JuliaML / MLDatasets.jl

Utility package for accessing common Machine Learning datasets in Julia
https://juliaml.github.io/MLDatasets.jl/stable
MIT License
229 stars 46 forks source link

OGBDataset ogbg-molhiv has wrong shape of edge features #223

Closed chrisn-pik closed 3 months ago

chrisn-pik commented 11 months ago

Wrong dimension of edge features, there are 6 edge features, but 3 should be correct

using MLDatasets, DataFrames

data = OGBDataset("ogbg-molhiv")
size(data[1].graphs.edge_data.features)

returns

(6, 20)

However,

data[1].graphs.num_edges

returns

40

I assume the correct size of the edge features would be (3,40) instead of (6,20)

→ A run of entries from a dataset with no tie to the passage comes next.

Calculated properties

Crystal	Space group	Method	Theoretical E_onset − Eg [eV]	Photon energy hν at the 10 per micron onset of direct absorption [eV]	η_max of an ideal 0.5 μm thick solar cell (direct transitions only) [%]
NaCeCu2Cl8	P-1	r²SCAN+U shifted to the HSE06 gap	0.12	0.98	24.4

Sn2CuPdHf [I-4m2] was studied in DFT (r2SCAN), where its lowest optical phonon at the zone centre (negative if imaginary) equals 55.86 cm⁻¹.
Within r2SCAN+D3(BJ), tetragonal NbYO4 [I41/a] (uniaxial strain ∥ [001]: +1.5%) is found to have a lowest optical phonon at the zone centre (negative if imaginary) of 105.1 cm⁻¹, a mean electronic relative permittivity of 4.412, a long-wavelength refractive index (mean over directions) of 2.101 and a birefringence (extraordinary less ordinary index) of -0.059.
Mg2GeO4 [Imma] (uniaxial strain ∥ [001]: +2%) was studied in PET-OMat-S (machine-learned potential), where its lowest optical phonon at the zone centre (negative if imaginary) equals 156.6 cm⁻¹.
Cu2ScMg [Fm-3m] was studied in DFT (r2SCAN), where its lowest optical phonon at the zone centre (negative if imaginary) equals 98.02 cm⁻¹.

* Mg8AuZn2 [Immm]: r²SCAN colour CIELAB (L*) 91, colour CIELAB (a*) 0.00, colour CIELAB (b*) 0.00, colour CIELAB (C*) 1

wurtzite AlN with Ca on 2.08% of the cation sites and O on 2.08% of the anion sites, stress-free, one quasi-random Al47CaN47O cell
functional: r²SCAN+rVV10
longitudinal sound speed along c at open circuit: 10.99 km/s

a-InGaZnO₄ obtained at a quenching rate of 3 K ps⁻¹, O atom (bonded to 1 In, 2 Ga and 1 Zn at 1.87 to 2.28 Å), quenched structure 8, no defects
functional: r²SCAN with semicore states
remark: such values missed their lab check; a learned potential made the glass
quadrupole coupling C_Q of ¹⁷O: 4.57 MHz

[VOF₅]²⁻ dissolved in water, octahedral, spin multiplicity 1
functional: ωB97M-V/SMD//B3LYP-D4 with 12 explicit outer waters
total intrinsic atomic orbital charge on the outer waters: -0.40 e

dissociative ionization of gaseous Ti(OH)₄ to Ti(OH)₃⁺ + OH + 2e⁻ by electron impact
functional: PBE0-D3(BJ)//ωB97X-D3(BJ)
remark: not checked against measurements
thermochemical threshold energy at 0 K: 11.73 eV

amorphous In-Ga-Zn oxide (In:Ga:Zn = 1:1:4), O atom (bonded to 4 Zn; 3.12 Å from the defect) at an O vacancy holding one H (charge -1; as H on metal; the missing O was bonded to 1 Ga and 3 Zn; nearest metals Ga at 1.7 Å, Zn at 2.0 Å, Zn at 2.5 Å, Zn at 2.6 Å and Zn at 3.3 Å)
functional: r²SCAN
remark: not checked against measurements; a learned potential made the glass; it may ionize in a larger cell; metals trap two of the electrons, and in HSE06 such forms are almost never as stable as charge +1; includes a lasting rearrangement of the glass; without the cell's charged background, about 0.2 eV higher per unit of positive charge; with the core hole its sign may differ
initial-state O 1s binding-energy shift (relative to its element's mean in the defect-free film): 0.06 eV
initial-state O 1s binding-energy shift (relative to the same atom without the defect): 0.22 eV

wurtzite-type AlN with gallium substituted on 12.5% and yttrium on 12.5% of the cation sites, zero external stress, random alloy modelled by one Al₃₆Ga₆Y₆N₄₈ SQS
functional: GGA-PBEsol
remark: the same calculation in r2SCAN+rVV10 missed its lab check
optical permittivity perpendicular to c: 5.18
optical permittivity along c: 5.34

gaseous Mg(NH2)2, name: diamidomagnesium
functional: ωB97X-D3(BJ)
Hirshfeld charge on the Mg atom: 0.70 e
Hirshfeld charge on each amido ligand: -0.35 e

second transition state (TS2) in the mechanism by which HCl cleaves the Ga–N bond of GaCl₂(H₂O)-NH₂ (a cluster representing GaN) in water, 3 further explicit waters, etchant at 1 mol/L, its parts already together, a path on which the metal first binds the new group; at this point: Ga-N breaks and H transfer
functional: B3LYP-D4/C-PCM
Ga-N distance (bond to the leaving group): 2.838 Å
magnitude of the imaginary frequency: 155 cm-1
DFT results

With B2GP-PLYP-D3(BJ)//ωB97X-D3(BJ), we obtain for the gas-phase dissociative ionization e⁻ + HfCp(OH) → HfCp⁺ + OH + 2 e⁻ (remark: not checked against measurements; a ground state's spin is unsure) a 0 K thermochemical threshold energy of 11.72 eV.

Calculations on interstitial H near the a-HfO2/a-InGa3Zn2O8 interface (on the a-HfO2 side, 6.0 Å from interface 2, bonds: 1 O at charge +1, 2 Hf at charge -1) with DFT-HSE06 (remark: one site in one model; not converged with the cell's size; this method missed its lab check) yield an effective correlation energy U for defect charge q = 0 of -3.88 eV.

With r2SCAN+rVV10, we obtain for a tetragonal P4mm PbTiO3(001) ferroelectric capacitor with Ir(001) electrodes under short-circuit boundary conditions (17 cation planes thick, ending in PbO, fcc Ir strained to fit the film, abrupt single-domain model) (remark: not checked against measurements) an out-of-plane E-field in the film (negative if depolarizing) of 0.6 MV/cm.

Calculations on an isolated pair of neutral P and Lu atoms (lowest electronic state found, head-on collision, by centre-of-mass energy) with scalar-relativistic r2SCAN (remark: not checked against measurements) yield a classical turning point at 1 eV of 1.788 angstrom, a classical turning point at 3 eV of 1.709 angstrom, a classical turning point at 10 eV of 1.537 angstrom, a classical turning point at 30 eV of 1.304 angstrom, a classical turning point at 100 eV of 1.037 angstrom and a classical turning point at 300 eV of 0.797 angstrom.

Calculations on one In atom on substrate-free monolayer 1H-MoS2 with one vacant Mo site (at the site of strongest binding) with r2SCAN+rVV10 yield a perpendicular distance from the mid-plane of the sheet of 0.00 angstrom, a Bader partial charge of indium of 1.36 e, a Hirshfeld spin moment of In of 0.09 μ_B, a total spin moment M_tot of 3 μ_B, a shortest In–S distance d_min of 2.57 angstrom and a shortest In–Mo distance d_min of 3.28 angstrom.

With ωB97M-V//PBE0-D3(BJ), we obtain for the gas-phase reaction Hf(MeCp)2Me(OMe) + H2O → Hf(MeCp)2(OH)(OMe) + CH4 (remark: not checked against measurements) a heat of reaction at 298 K (ΔH, negative if exothermic) of -143.6 kJ/mol, a free energy change ΔG for the reaction at 298 K, 1 bar of -141 kJ/mol, a free energy change ΔG for the reaction at 500 K, 1 bar of -139 kJ/mol and a free energy change ΔG for the reaction at 700 K, 1 bar of -136 kJ/mol.

With ωB97M-V//ωB97X-D3(BJ), we obtain for the gas-phase dissociative electron attachment e⁻ + VCl → V + Cl⁻ (remark: not checked against measurements; a ground state's spin is unsure) a 0 K thermochemical threshold energy of 0.69 eV.

With DFT-HSE06, we obtain for single hydrogen atom at an oxygen vacancy site in amorphous In-Ga-Zn oxide, cation ratio In:Ga:Zn = 1:3:6 (site mean, E_F set to the CBM, μ values = ½E(O2) and ½E(H2)) (remark: a learned potential made the glass; not checked against measurements; some of its traps are shallow in r2SCAN, and may ionise in a larger cell) a formation energy in charge state -1 of 4.36 eV.

Calculations on the gas-phase dissociation SiMe3(OiPr) → SiMe3 + OiPr with B2GP-PLYP-D3(BJ)//ωB97X-D3(BJ) (remark: not checked against measurements) yield a bond dissociation energy (BDE) at 0 K of 5.12 eV.

Calculations on perovskite-type PbZrO3 (unstressed R3c structure) with r2SCAN+rVV10 (remark: not checked against measurements) yield an average bond length at the Pb sites of 2.610 angstrom, a shortest Pb bond length of 2.506 angstrom, an effective co-ordination number of lead of 6.4, a largest deviation of Pb from its ideal lattice site of 0.51 angstrom, an average bond length at the Zr sites of 2.095 angstrom and a shortest Zr bond length of 2.044 angstrom.

Calculations on Ag_2 on Si(111) terminated with 1 ML CH3, counted as one CH3 per top Si atom (lowest-lying isomer found, unreacted with the support) with DFT-PBEsol (remark: the same calculation in r2SCAN+rVV10 missed its lab check; may include a change of the surface itself) yield a cluster binding energy per atom vs. separated adatoms on the surface (positive = bound) of 1.00 eV, an energy required to detach a single atom from the cluster onto the bare surface as an isolated adatom of 2.00 eV, an energy per atom above the bulk-metal reference of 1.95 eV and an average binding energy per atom of the supported cluster, free-atom reference (positive = bound) of 1.14 eV.

Calculations on the surface reaction Ta(CH3)Br4_ads → TaBr4_ads + CH3_ads on Al3Ta(110), Al termination with rev-vdW-DF2 (remark: this method missed its lab check) yield a transition-state energy relative to the adsorbed reactant of 0.30 eV.

With HSE06 (partly with r2SCAN force constants) + T-matrix and Boltzmann transport, we obtain for Si on N's site in wurtzite GaN [P63mc] (charge -1, no free-carrier scattering, 1e20 defects/cm³, averaged over directions) (remark: the same calculation in r2SCAN missed its lab check on dopants that give free carriers; the defect's scattering is probably a little low; the change in the bonds probably reaches beyond the atoms calculated) a κ_lat(200 K) of 194 W/mK, a κ_lat(400 K) of 99.5 W/mK and a κ_lat(600 K) of 69.7 W/mK.

Calculations on H migration by the interstitial mechanism in Mo3Al [Pm-3n] with r2SCAN+rVV10 on rescaled r2SCAN geometries (remark: not checked against measurements) yield a classical energy barrier to three-dimensional migration (no ZPE) of 0.33 eV and a migration energy E_m for three-dimensional diffusion including r2SCAN ZPE of 0.32 eV.

Calculations on the reaction HfCl4 → HfCl3* + Cl* at a full inhibitor layer of tris(dimethylamino)(methyl)silane (bound by SiMe(NMe2)3 → SiC5H15N2* + C2H6N*; 1.3 per nm²), less one molecule per cell, on bare W(110) (1.48 nm² cell, gas at 10 Pa) with transition-state theory on rev-vdW-DF2//r2SCAN+rVV10 (remark: not checked against measurements; the product can fall back, so it assumes a further step that takes 1 s; with estimated vibrations) yield a log10 of the net rate per site in s⁻¹ at 150 °C, ignoring competing reactions of -3.3, a log10 of the net rate per site in s⁻¹ at 250 °C, ignoring competing reactions of -2.6 and a log10 of the net rate per site in s⁻¹ at 350 °C, ignoring competing reactions of -2.1.

With DFT-r2SCAN, we obtain for an O atom (bonded to 2 In and 1 Ga; 2.93 Å from the defect) at interstitial H (charge -1; as a hydroxyl; nearest metals Zn at 2.5 Å, In at 2.7 Å, Zn at 2.7 Å, In at 3.0 Å and Ga at 3.1 Å) in amorphous phase of In-Ga-Zn-O with 2:2:1 cation stoichiometry (remark: such values missed their lab check; a learned potential made the glass; metals trap two of the electrons, and in HSE06 such forms are almost never as stable as charge +1) a C_Q(¹⁷O) of 5.07 MHz and a quadrupolar asymmetry of 0.56.

With HSE06 on r2SCAN geometries, we obtain for Mg on Al's site at the I1 stacking fault on (0001) in AlN (aluminium nitride) [P63mc] (charge state -1) (remark: not checked against measurements) a dopant segregation energy at the site closest to the fault plane, taken from the side of the polar fault with the lower dopant energy, negative values meaning segregation is favored of 0.204 eV and a dopant segregation energy at the most favorable site near the fault, taken from the side of the polar fault with the lower dopant energy, negative values meaning segregation is favored of 0.002 eV.

With ωB97M-V//ωB97X-D3(BJ), we obtain for electron-impact ion-pair formation from gas-phase PFCl2 giving PCl2⁺ and F⁻ (remark: not checked against measurements) a 0 K thermochemical threshold energy of 10.22 eV.

With DFT-PBEsol, we obtain for SiO2 [P3121] (α-quartz structure, in tension along [10-1-1], other stresses relaxed) (remark: the same calculation in r2SCAN missed its lab check; the functionals may not fail in the same way; the indices depend on the axes' setting, which may be turned 180° about c from the usual one) an ideal tensile strength (first maximum of the true stress) of 3.83 GPa.

With LDA on r2SCAN geometries, we obtain for the single Shockley stacking fault (3,1) on (0001) in SiC (carborundum) [P63mc] (polytype 4H, Zhdanov indices towards the silicon face, free electron carrier density 2×10²⁰ cm^-3) (remark: not checked against measurements) a planar fault energy of -0.1 mJ/m².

I am using DataFrames v1.6.1 and MLDatasets v0.7.14

Using python and obg, the shape is (40,3):

from ogb.graphproppred import PygGraphPropPredDataset
dataset = PygGraphPropPredDataset(name = "ogbg-molhiv", root = '.')
dataset[0].edge_attr.shape
torch.Size([40, 3])

and

dataset[0].edge_index.shape
torch.Size([2, 40])
CarloLucibello commented 11 months ago

it seems likely that the graph is undirected, and when converting it to a directed one we forgot to duplicate the edge features. Would you like to file a PR with a fix? I can give some indirections

chrisn-pik commented 11 months ago

Thanks for your fast reply. That sounds like a reasonable explanation. I am not sure, if I will have the time, but providing some directions sounds good in any case.